━━ Passage to read

None of these resolved the problem, and it was at this point we decided to upgrade to the “Gold plan” of support to gain access to the 1-hour turnaround technical support with Amazon.

The Support (0 hours after reporting it)

We filed an “urgent” ticket with Amazons support system, and within 5 minutes we had them on the phone. I spoke to the person there, describing our issue, continuously claiming that everything pointed to a network problem between the instance and the store.

What came from that, was 5 or 6 hours of advice, some of which were obvious timesinks, while others were somewhat credible. What they kept coming back to was that EBS is a “shared network resource” and performance would vary. We were also told to use RAID0 to distribute our load over several EBS instances to increase the throughput.

━━━━

Work to complete:
Use the text about the support ticket with Amazon to answer these questions.
(a) Which support plan did the writer's side decide to upgrade to?
(b) How soon after the "urgent" ticket was filed did they have support on the phone?
(c) What were they told to use to distribute their load over several EBS instances?

━━ Material provided

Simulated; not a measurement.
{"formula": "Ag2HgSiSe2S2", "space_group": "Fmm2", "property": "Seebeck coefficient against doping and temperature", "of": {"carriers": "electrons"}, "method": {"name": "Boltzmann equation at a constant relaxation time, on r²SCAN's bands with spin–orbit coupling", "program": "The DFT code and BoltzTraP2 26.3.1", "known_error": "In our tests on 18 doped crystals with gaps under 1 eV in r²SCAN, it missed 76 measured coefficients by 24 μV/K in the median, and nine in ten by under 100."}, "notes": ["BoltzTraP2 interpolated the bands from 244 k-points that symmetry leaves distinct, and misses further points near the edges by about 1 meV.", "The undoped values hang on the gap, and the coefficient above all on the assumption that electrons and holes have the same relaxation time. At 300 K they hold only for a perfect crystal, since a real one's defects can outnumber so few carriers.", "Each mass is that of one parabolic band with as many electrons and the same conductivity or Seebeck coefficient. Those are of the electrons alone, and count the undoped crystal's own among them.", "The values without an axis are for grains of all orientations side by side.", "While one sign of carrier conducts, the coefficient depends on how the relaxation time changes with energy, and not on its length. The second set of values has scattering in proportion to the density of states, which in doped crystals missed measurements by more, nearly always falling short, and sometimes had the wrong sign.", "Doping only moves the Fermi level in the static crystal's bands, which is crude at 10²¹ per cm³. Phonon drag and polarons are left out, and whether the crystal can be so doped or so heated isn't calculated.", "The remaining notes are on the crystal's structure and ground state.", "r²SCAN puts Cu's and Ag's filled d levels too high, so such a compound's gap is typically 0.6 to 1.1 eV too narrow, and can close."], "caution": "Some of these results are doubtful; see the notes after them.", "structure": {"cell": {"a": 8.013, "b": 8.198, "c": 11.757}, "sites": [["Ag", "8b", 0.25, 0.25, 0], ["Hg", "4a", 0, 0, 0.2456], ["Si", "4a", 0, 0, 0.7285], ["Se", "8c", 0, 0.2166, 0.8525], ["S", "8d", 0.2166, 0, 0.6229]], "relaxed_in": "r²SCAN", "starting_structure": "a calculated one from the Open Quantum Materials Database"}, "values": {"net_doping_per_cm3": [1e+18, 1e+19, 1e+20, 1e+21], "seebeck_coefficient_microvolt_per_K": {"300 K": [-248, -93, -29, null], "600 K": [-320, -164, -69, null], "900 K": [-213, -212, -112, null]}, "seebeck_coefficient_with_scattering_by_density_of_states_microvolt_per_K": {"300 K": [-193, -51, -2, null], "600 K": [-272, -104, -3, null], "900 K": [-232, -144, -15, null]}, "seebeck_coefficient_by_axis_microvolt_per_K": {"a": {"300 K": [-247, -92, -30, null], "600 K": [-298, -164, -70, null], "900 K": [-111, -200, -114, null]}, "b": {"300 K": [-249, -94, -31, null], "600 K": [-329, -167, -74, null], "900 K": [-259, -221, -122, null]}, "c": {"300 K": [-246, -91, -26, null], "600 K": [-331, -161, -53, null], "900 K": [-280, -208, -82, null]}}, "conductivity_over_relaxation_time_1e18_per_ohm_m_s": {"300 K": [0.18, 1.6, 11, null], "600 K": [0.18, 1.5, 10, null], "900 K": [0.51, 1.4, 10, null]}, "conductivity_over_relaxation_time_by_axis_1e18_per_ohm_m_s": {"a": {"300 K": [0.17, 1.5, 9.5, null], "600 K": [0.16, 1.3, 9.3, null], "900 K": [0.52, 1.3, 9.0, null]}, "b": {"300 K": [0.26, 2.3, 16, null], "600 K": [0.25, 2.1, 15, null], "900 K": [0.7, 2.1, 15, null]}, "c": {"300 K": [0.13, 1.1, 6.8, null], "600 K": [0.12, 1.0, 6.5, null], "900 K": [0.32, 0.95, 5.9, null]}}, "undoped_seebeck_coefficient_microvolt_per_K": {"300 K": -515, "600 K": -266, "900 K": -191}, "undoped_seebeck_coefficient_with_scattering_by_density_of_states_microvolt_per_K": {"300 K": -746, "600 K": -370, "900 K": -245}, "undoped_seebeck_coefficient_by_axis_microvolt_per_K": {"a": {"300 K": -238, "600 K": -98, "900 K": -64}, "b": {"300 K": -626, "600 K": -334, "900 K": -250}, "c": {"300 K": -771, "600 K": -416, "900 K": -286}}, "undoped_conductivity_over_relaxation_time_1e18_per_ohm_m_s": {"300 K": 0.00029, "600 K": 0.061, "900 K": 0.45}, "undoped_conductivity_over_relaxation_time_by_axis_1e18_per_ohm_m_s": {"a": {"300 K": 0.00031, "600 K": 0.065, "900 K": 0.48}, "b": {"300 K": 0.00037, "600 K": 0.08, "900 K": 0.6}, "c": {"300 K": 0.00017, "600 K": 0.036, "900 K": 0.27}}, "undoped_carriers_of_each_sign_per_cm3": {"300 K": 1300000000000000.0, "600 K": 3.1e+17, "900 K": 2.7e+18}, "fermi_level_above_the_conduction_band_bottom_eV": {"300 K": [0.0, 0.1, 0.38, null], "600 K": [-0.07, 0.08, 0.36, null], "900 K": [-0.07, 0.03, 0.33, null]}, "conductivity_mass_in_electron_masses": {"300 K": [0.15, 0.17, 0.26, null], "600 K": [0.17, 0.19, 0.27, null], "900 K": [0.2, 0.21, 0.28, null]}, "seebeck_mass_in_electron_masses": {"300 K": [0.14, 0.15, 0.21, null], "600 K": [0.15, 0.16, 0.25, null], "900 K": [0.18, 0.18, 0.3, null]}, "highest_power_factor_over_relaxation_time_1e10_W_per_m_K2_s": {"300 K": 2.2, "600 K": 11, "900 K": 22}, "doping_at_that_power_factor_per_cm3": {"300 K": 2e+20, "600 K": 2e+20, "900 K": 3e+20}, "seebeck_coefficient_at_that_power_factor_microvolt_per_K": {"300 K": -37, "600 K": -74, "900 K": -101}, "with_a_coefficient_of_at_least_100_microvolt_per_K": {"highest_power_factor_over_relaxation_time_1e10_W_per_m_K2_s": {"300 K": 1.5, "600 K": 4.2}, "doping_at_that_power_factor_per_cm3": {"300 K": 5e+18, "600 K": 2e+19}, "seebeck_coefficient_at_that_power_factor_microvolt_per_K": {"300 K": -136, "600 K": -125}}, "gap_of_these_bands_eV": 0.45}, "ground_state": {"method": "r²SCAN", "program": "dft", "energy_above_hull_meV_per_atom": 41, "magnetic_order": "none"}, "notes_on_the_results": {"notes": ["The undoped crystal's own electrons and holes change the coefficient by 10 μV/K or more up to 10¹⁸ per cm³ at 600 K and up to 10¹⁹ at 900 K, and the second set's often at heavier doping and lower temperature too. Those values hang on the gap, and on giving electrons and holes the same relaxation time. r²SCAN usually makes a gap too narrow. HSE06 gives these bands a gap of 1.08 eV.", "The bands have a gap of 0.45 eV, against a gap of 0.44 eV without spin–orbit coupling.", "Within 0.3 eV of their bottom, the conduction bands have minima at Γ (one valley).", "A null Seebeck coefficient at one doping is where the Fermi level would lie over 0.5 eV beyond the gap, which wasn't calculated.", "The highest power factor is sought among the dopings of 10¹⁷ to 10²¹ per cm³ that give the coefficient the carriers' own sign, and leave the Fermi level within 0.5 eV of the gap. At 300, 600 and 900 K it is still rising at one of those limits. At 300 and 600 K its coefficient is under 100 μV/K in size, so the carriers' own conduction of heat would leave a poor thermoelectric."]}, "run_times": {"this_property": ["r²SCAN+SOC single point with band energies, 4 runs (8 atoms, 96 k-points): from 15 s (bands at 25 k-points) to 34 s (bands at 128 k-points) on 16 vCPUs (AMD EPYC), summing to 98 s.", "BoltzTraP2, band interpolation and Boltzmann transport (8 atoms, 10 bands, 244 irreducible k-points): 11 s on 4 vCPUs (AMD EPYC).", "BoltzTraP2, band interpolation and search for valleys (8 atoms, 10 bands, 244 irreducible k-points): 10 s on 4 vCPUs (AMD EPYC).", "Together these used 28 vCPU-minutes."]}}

━━━━

Task result:
(a) They decided to upgrade to the "Gold plan" of support.
(b) They had support on the phone within 5 minutes.
(c) They were told to use RAID0.